This is the artifact repository for the CACM contributed article "Shields for Safe Reinforcement Learning"
You can find the online article here: https://dl.acm.org/doi/10.1145/3715958
This artifact contains the necessary code to reproduce the experimental results presented in the paper. The artifact uses docker to provide an easy way to reproduce the results.
You can download the image from the docker registry, by running:
docker pull stefanpranger/cacm_shielding_demonstrations
This will make the image stefanpranger/cacm_shielding_demonstrations available on your machine.
Optionally, you can build the image by running:
./docker_build.sh
After this, an image with the tag cacm_shielding_demonstrations should be available on your machine. If you choose this option, you need to change DOCKER_IMAGE in docker_run_experiments.sh and docker_run_jupyter.sh to cacm_shielding_demonstrations.

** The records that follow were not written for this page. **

Relaxed structures: Nb6NiCu

Films of Nb6NiCu with (100) faces were cut to different thicknesses. Each has the bulk's composition, and bare surfaces. Indices refer to the conventional cell of the ordered crystal (I4/mmm). On the tetragonal axes of the simpler crystal in which Ni and Cu aren't told apart, (100) is of the type {110}. The in-plane lattice was held at the bulk's, and all atoms relaxed.

Nb6NiCu (I4/mmm), relaxed in r2SCAN+rVV10:
{"group": "I4/mmm", "cell": {"a": 4.652, "c": 11.954}, "sites": [["Cu", "2b", 0, 0, 0.5], ["Nb", "4e", 0, 0, 0.2509], ["Nb", "8g", 0, 0.5, 0.1204], ["Ni", "2a", 0, 0, 0]]}

The (100) surface of Nb6NiCu (I4/mmm), 4.6 Å film, relaxed in r2SCAN:
16
Lattice="4.665 0 0 0 11.9961 0 0 0 15.3166" pbc="T T F"
Cu 2.333 0 6.477
Nb 0 1.551 6.52
Nb 0 10.445 6.52
Nb 2.333 3.022 6.568
Nb 0 4.54 6.638
Nb 0 7.456 6.638
Nb 2.333 8.974 6.568
Ni 2.333 5.998 6.86
Ni 0 0 8.456
Nb 2.333 1.458 8.678
Nb 0 2.976 8.749
Nb 0 9.02 8.749
Nb 2.333 10.538 8.678
Nb 2.333 4.447 8.797
Cu 0 5.998 8.84
Nb 2.333 7.549 8.797

The (100) surface of Nb6NiCu (I4/mmm), 4.6 Å film, relaxed in PBEsol:
16
Lattice="4.6333 0 0 0 11.8735 0 0 0 15.3166" pbc="T T F"
Cu 2.317 0 6.455
Nb 0 1.517 6.539
Nb 0 10.356 6.539
Nb 2.317 2.987 6.572
Nb 0 4.501 6.642
Nb 0 7.372 6.642
Nb 2.317 8.887 6.572
Ni 2.317 5.937 6.81
Ni 0 0 8.507
Nb 2.317 1.436 8.674
Nb 0 2.95 8.744
Nb 0 8.923 8.744
Nb 2.317 10.438 8.674
Nb 2.317 4.42 8.778
Nb 2.317 7.454 8.778
Cu 0 5.937 8.862

The (100) surface of Nb6NiCu (I4/mmm), 4.6 Å film, relaxed in r2SCAN+rVV10:
16
Lattice="4.6524 0 0 0 11.9542 0 0 0 15.3166" pbc="T T F"
Cu 2.326 0 6.484
Nb 0 1.54 6.515
Nb 0 10.414 6.515
Nb 2.326 3.011 6.567
Nb 0 4.527 6.629
Nb 0 7.428 6.629
Nb 2.326 8.943 6.567
Ni 2.326 5.977 6.853
Ni 0 0 8.463
Nb 2.326 1.451 8.687
Nb 0 2.966 8.749
Nb 0 8.988 8.749
Nb 2.326 10.504 8.687
Nb 2.326 4.437 8.801
Cu 0 5.977 8.833
Nb 2.326 7.517 8.801

The (100) surface of Nb6NiCu (I4/mmm), 6.9 Å film, relaxed in r2SCAN:
24
Lattice="4.665 0 0 0 11.9961 0 0 0 17.6333" pbc="T T F"
Cu 2.333 0 6.491
Nb 2.333 2.972 6.484
Nb 2.333 9.024 6.484
Nb 0 1.485 6.576
Nb 0 4.493 6.577
Nb 0 7.503 6.577
Nb 0 10.511 6.576
Ni 2.333 5.998 6.785
Ni 0 0 8.817
Nb 2.333 1.417 8.817
Nb 0 2.986 8.817
Nb 2.333 4.505 8.817
Cu 0 5.998 8.817
Nb 2.333 7.491 8.817
Nb 0 9.01 8.817
Nb 2.333 10.579 8.817
Ni 2.333 5.998 10.849
Cu 2.333 0 11.142
Nb 0 1.485 11.057
Nb 2.333 2.972 11.149
Nb 0 4.493 11.056
Nb 0 7.503 11.056
Nb 2.333 9.024 11.149
Nb 0 10.511 11.057

The (100) surface of Nb6NiCu (I4/mmm), 6.9 Å film, relaxed in PBEsol:
24
Lattice="4.6333 0 0 0 11.8735 0 0 0 17.6333" pbc="T T F"
Cu 2.317 0 6.497
Nb 2.317 2.946 6.512
Nb 2.317 8.927 6.512
Nb 0 1.469 6.588
Nb 0 4.455 6.582
Nb 0 7.419 6.582
Nb 0 10.405 6.588
Ni 2.317 5.937 6.775
Ni 0 0 8.817
Nb 2.317 1.404 8.817
Nb 0 2.961 8.817
Nb 2.317 4.459 8.817
Cu 0 5.937 8.817
Nb 2.317 7.414 8.817
Nb 0 8.913 8.817
Nb 2.317 10.469 8.817
Ni 2.317 5.937 10.859
Nb 0 1.469 11.045
Nb 0 10.405 11.045
Cu 2.317 0 11.136
Nb 2.317 2.946 11.121
Nb 0 4.455 11.052
Nb 0 7.419 11.052
Nb 2.317 8.927 11.121

The (100) surface of Nb6NiCu (I4/mmm), 6.9 Å film, relaxed in r2SCAN+rVV10:
24
Lattice="4.6524 0 0 0 11.9542 0 0 0 17.6333" pbc="T T F"
Cu 2.326 0 6.494
Nb 2.326 2.962 6.483
Nb 2.326 8.992 6.483
Nb 0 1.477 6.576
Nb 0 4.482 6.577
Nb 0 7.472 6.577
Nb 0 10.477 6.576
Ni 2.326 5.977 6.784
Ni 0 0 8.817
Nb 2.326 1.409 8.817
Nb 0 2.976 8.817
Nb 2.326 4.491 8.817
Cu 0 5.977 8.817
Nb 2.326 7.463 8.817
Nb 0 8.978 8.817
Nb 2.326 10.545 8.817
Ni 2.326 5.977 10.849
Cu 2.326 0 11.139
Nb 0 1.477 11.057
Nb 2.326 2.962 11.15
Nb 0 4.482 11.056
Nb 0 7.472 11.056
Nb 2.326 8.992 11.15
Nb 0 10.477 11.057

The (100) surface of Nb6NiCu (I4/mmm), 9.3 Å film, relaxed in r2SCAN:
32
Lattice="4.665 0 0 0 11.9961 0 0 0 19.9499" pbc="T T F"
Cu 2.333 0 6.441
Nb 2.333 2.963 6.471
Nb 2.333 9.033 6.471
Nb 0 1.452 6.616
Nb 0 4.497 6.587
Nb 0 7.499 6.587
Nb 0 10.544 6.616
Ni 2.333 5.998 6.727
Nb 2.333 1.43 8.756
Nb 0 2.999 8.816
Nb 2.333 4.519 8.76
Nb 2.333 7.477 8.76
Nb 0 8.997 8.816
Nb 2.333 10.566 8.756
Cu 0 5.998 8.913
Ni 0 0 9.063
Ni 2.333 5.998 10.887
Cu 2.333 0 11.037
Nb 2.333 2.999 11.134
Nb 2.333 8.998 11.134
Nb 0 1.479 11.19
Nb 0 4.568 11.194
Nb 0 7.428 11.194
Nb 0 10.517 11.19
Ni 0 0 13.223
Nb 2.333 4.546 13.334
Nb 2.333 7.45 13.334
Nb 2.333 1.501 13.363
Nb 2.333 10.495 13.363
Nb 0 3.035 13.479
Cu 0 5.998 13.509
Nb 0 8.961 13.479

The (100) surface of Nb6NiCu (I4/mmm), 9.3 Å film, relaxed in PBEsol:
32
Lattice="4.6333 0 0 0 11.8735 0 0 0 19.9499" pbc="T T F"
Cu 2.317 0 6.458
Nb 2.317 2.941 6.503
Nb 2.317 8.932 6.503
Nb 0 1.441 6.636
Nb 0 4.458 6.605
Nb 0 7.415 6.605
Nb 0 10.432 6.636
Ni 2.317 5.937 6.73
Nb 2.317 1.419 8.764
Nb 0 2.973 8.826
Nb 2.317 4.475 8.777
Nb 2.317 7.399 8.777
Nb 0 8.9 8.826
Nb 2.317 10.454 8.764
Cu 0 5.937 8.914
Ni 0 0 9.041
Ni 2.317 5.937 10.909
Cu 2.317 0 11.036
Nb 2.317 2.964 11.124
Nb 2.317 8.91 11.124
Nb 0 1.462 11.173
Nb 0 4.518 11.186
Nb 0 7.356 11.186
Nb 0 10.411 11.173
Ni 0 0 13.22
Nb 2.317 1.478 13.345
Nb 2.317 4.496 13.314
Nb 2.317 7.378 13.314
Nb 2.317 10.395 13.345
Nb 0 2.996 13.447
Nb 0 8.878 13.447
Cu 0 5.937 13.492

The (100) surface of Nb6NiCu (I4/mmm), 9.3 Å film, relaxed in r2SCAN+rVV10:
32
Lattice="4.6524 0 0 0 11.9542 0 0 0 19.9499" pbc="T T F"
Cu 2.326 0 6.45
Nb 2.326 2.954 6.473
Nb 2.326 9.001 6.473
Nb 0 1.445 6.617
Nb 0 4.486 6.587
Nb 0 7.469 6.587
Nb 0 10.509 6.617
Ni 2.326 5.977 6.731
Nb 2.326 1.424 8.763
Nb 0 2.99 8.818
Nb 2.326 4.505 8.767
Nb 2.326 7.449 8.767
Nb 0 8.965 8.818
Nb 2.326 10.531 8.763
Cu 0 5.977 8.908
Ni 0 0 9.056
Ni 2.326 5.977 10.894
Cu 2.326 0 11.042
Nb 2.326 2.988 11.132
Nb 2.326 8.967 11.132
Nb 0 1.472 11.183
Nb 0 4.553 11.187
Nb 0 7.401 11.187
Nb 0 10.482 11.183
Ni 0 0 13.218
Nb 2.326 4.532 13.333
Nb 2.326 7.422 13.333
Nb 2.326 1.492 13.362
Nb 2.326 10.463 13.362
Nb 0 3.024 13.477
Cu 0 5.977 13.5
Nb 0 8.931 13.477

The (100) surface of Nb6NiCu (I4/mmm), 11.6 Å film, relaxed in r2SCAN:
40
Lattice="4.665 0 0 0 11.9961 0 0 0 22.2665" pbc="T T F"
Cu 2.333 0 6.449
Nb 2.333 2.978 6.481
Nb 2.333 9.018 6.481
Nb 0 1.477 6.59
Nb 0 4.501 6.555
Nb 0 7.495 6.555
Nb 0 10.519 6.59
Ni 2.333 5.998 6.766
Nb 2.333 1.429 8.776
Nb 0 3 8.794
Nb 2.333 4.525 8.813
Cu 0 5.998 8.806
Nb 2.333 7.471 8.813
Nb 0 8.996 8.794
Nb 2.333 10.567 8.776
Ni 0 0 8.905
Cu 2.333 0 11.133
Nb 0 1.447 11.133
Nb 2.333 2.979 11.133
Nb 0 4.547 11.133
Ni 2.333 5.998 11.133
Nb 0 7.449 11.133
Nb 2.333 9.017 11.133
Nb 0 10.549 11.133
Ni 0 0 13.361
Nb 2.333 1.429 13.49
Nb 0 3 13.473
Nb 2.333 4.525 13.453
Cu 0 5.998 13.461
Nb 2.333 7.471 13.453
Nb 0 8.996 13.473
Nb 2.333 10.567 13.49
Ni 2.333 5.998 15.501
Nb 0 1.477 15.676
Nb 0 4.501 15.712
Nb 0 7.495 15.712
Nb 0 10.519 15.676
Cu 2.333 0 15.817
Nb 2.333 2.978 15.785
Nb 2.333 9.018 15.785

The (100) surface of Nb6NiCu (I4/mmm), 11.6 Å film, relaxed in PBEsol:
40
Lattice="4.6333 0 0 0 11.8735 0 0 0 22.2665" pbc="T T F"
Cu 2.317 0 6.469
Nb 2.317 2.953 6.519
Nb 2.317 8.921 6.519
Nb 0 1.463 6.616
Nb 0 4.462 6.579
Nb 0 7.411 6.579
Nb 0 10.41 6.616
Ni 2.317 5.937 6.774
Nb 2.317 1.416 8.789
Nb 0 2.972 8.811
Nb 2.317 4.479 8.832
Cu 0 5.937 8.825
Nb 2.317 7.394 8.832
Nb 0 8.902 8.811
Nb 2.317 10.458 8.789
Ni 0 0 8.898
Cu 2.317 0 11.133
Nb 0 1.43 11.133
Nb 2.317 2.943 11.133
Nb 0 4.497 11.133
Ni 2.317 5.937 11.133
Nb 0 7.377 11.133
Nb 2.317 8.93 11.133
Nb 0 10.443 11.133
Ni 0 0 13.368
Nb 2.317 4.479 13.435
Cu 0 5.937 13.442
Nb 2.317 7.394 13.435
Nb 2.317 1.416 13.477
Nb 0 2.972 13.456
Nb 0 8.902 13.456
Nb 2.317 10.458 13.477
Ni 2.317 5.937 15.493
Nb 0 1.463 15.651
Nb 2.317 2.953 15.748
Nb 0 4.462 15.687
Nb 0 7.411 15.687
Nb 2.317 8.921 15.748
Nb 0 10.41 15.651
Cu 2.317 0 15.798

The (100) surface of Nb6NiCu (I4/mmm), 11.6 Å film, relaxed in r2SCAN+rVV10:
40
Lattice="4.6524 0 0 0 11.9542 0 0 0 22.2665" pbc="T T F"
Cu 2.326 0 6.46
Nb 2.326 2.969 6.484
Nb 2.326 8.985 6.484
Nb 0 1.469 6.595
Nb 0 4.49 6.559
Nb 0 7.464 6.559
Nb 0 10.485 6.595
Ni 2.326 5.977 6.77
Nb 2.326 1.422 8.783
Nb 0 2.99 8.798
Nb 2.326 4.512 8.82
Cu 0 5.977 8.811
Nb 2.326 7.442 8.82
Nb 0 8.965 8.798
Nb 2.326 10.532 8.783
Ni 0 0 8.907
Cu 2.326 0 11.133
Nb 0 1.44 11.133
Nb 2.326 2.969 11.133
Nb 0 4.533 11.133
Ni 2.326 5.977 11.133
Nb 0 7.421 11.133
Nb 2.326 8.985 11.133
Nb 0 10.514 11.133
Ni 0 0 13.359
Nb 2.326 4.512 13.446
Nb 2.326 7.442 13.446
Nb 2.326 1.422 13.483
Nb 0 2.99 13.469
Cu 0 5.977 13.456
Nb 0 8.965 13.469
Nb 2.326 10.532 13.483
Ni 2.326 5.977 15.497
Nb 0 1.469 15.671
Nb 0 4.49 15.708
Nb 0 7.464 15.708
Nb 0 10.485 15.671
Cu 2.326 0 15.807
Nb 2.326 2.969 15.783
Nb 2.326 8.985 15.783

You can run the experiments presented in the paper via
./docker_run_experiments.sh <script>.py
with <script> being one of:
DeterministicShielding
DeterministicUnshielded
ProbabilisticShielding_0.0
ProbabilisticShielding_0.03
ProbabilisticShielding_0.05
ProbabilisticUnshielded
DeterministicShielding and DeterministicUnshielded perform one run of RL training in the deterministic environment, with and without the shield respectively.
ProbabilisticShielding_<threshold> performs one run of RL training in the probabilistic environment with the given <threshold> for the shield. ProbabilisticUnshielded performs an unshielded run of RL training.
You can find the training results in ./logresults, plotted as individual graphs.
You can also start the container with:
./docker_run_jupyter.sh
This allows you to access jupyter notebooks via your browser. The output of the running docker container will contain a link to the jupyter lab. It will have the following format:
http://127.0.0.1:8888/lab?token=<token>
The jupyter lab contains two notebooks, namely
DeterministicShielding.ipynbandProbabilisticShielding.ipynb.
In the notebooks, you may adapt value_for_training and shielding to adapt the parameters for training.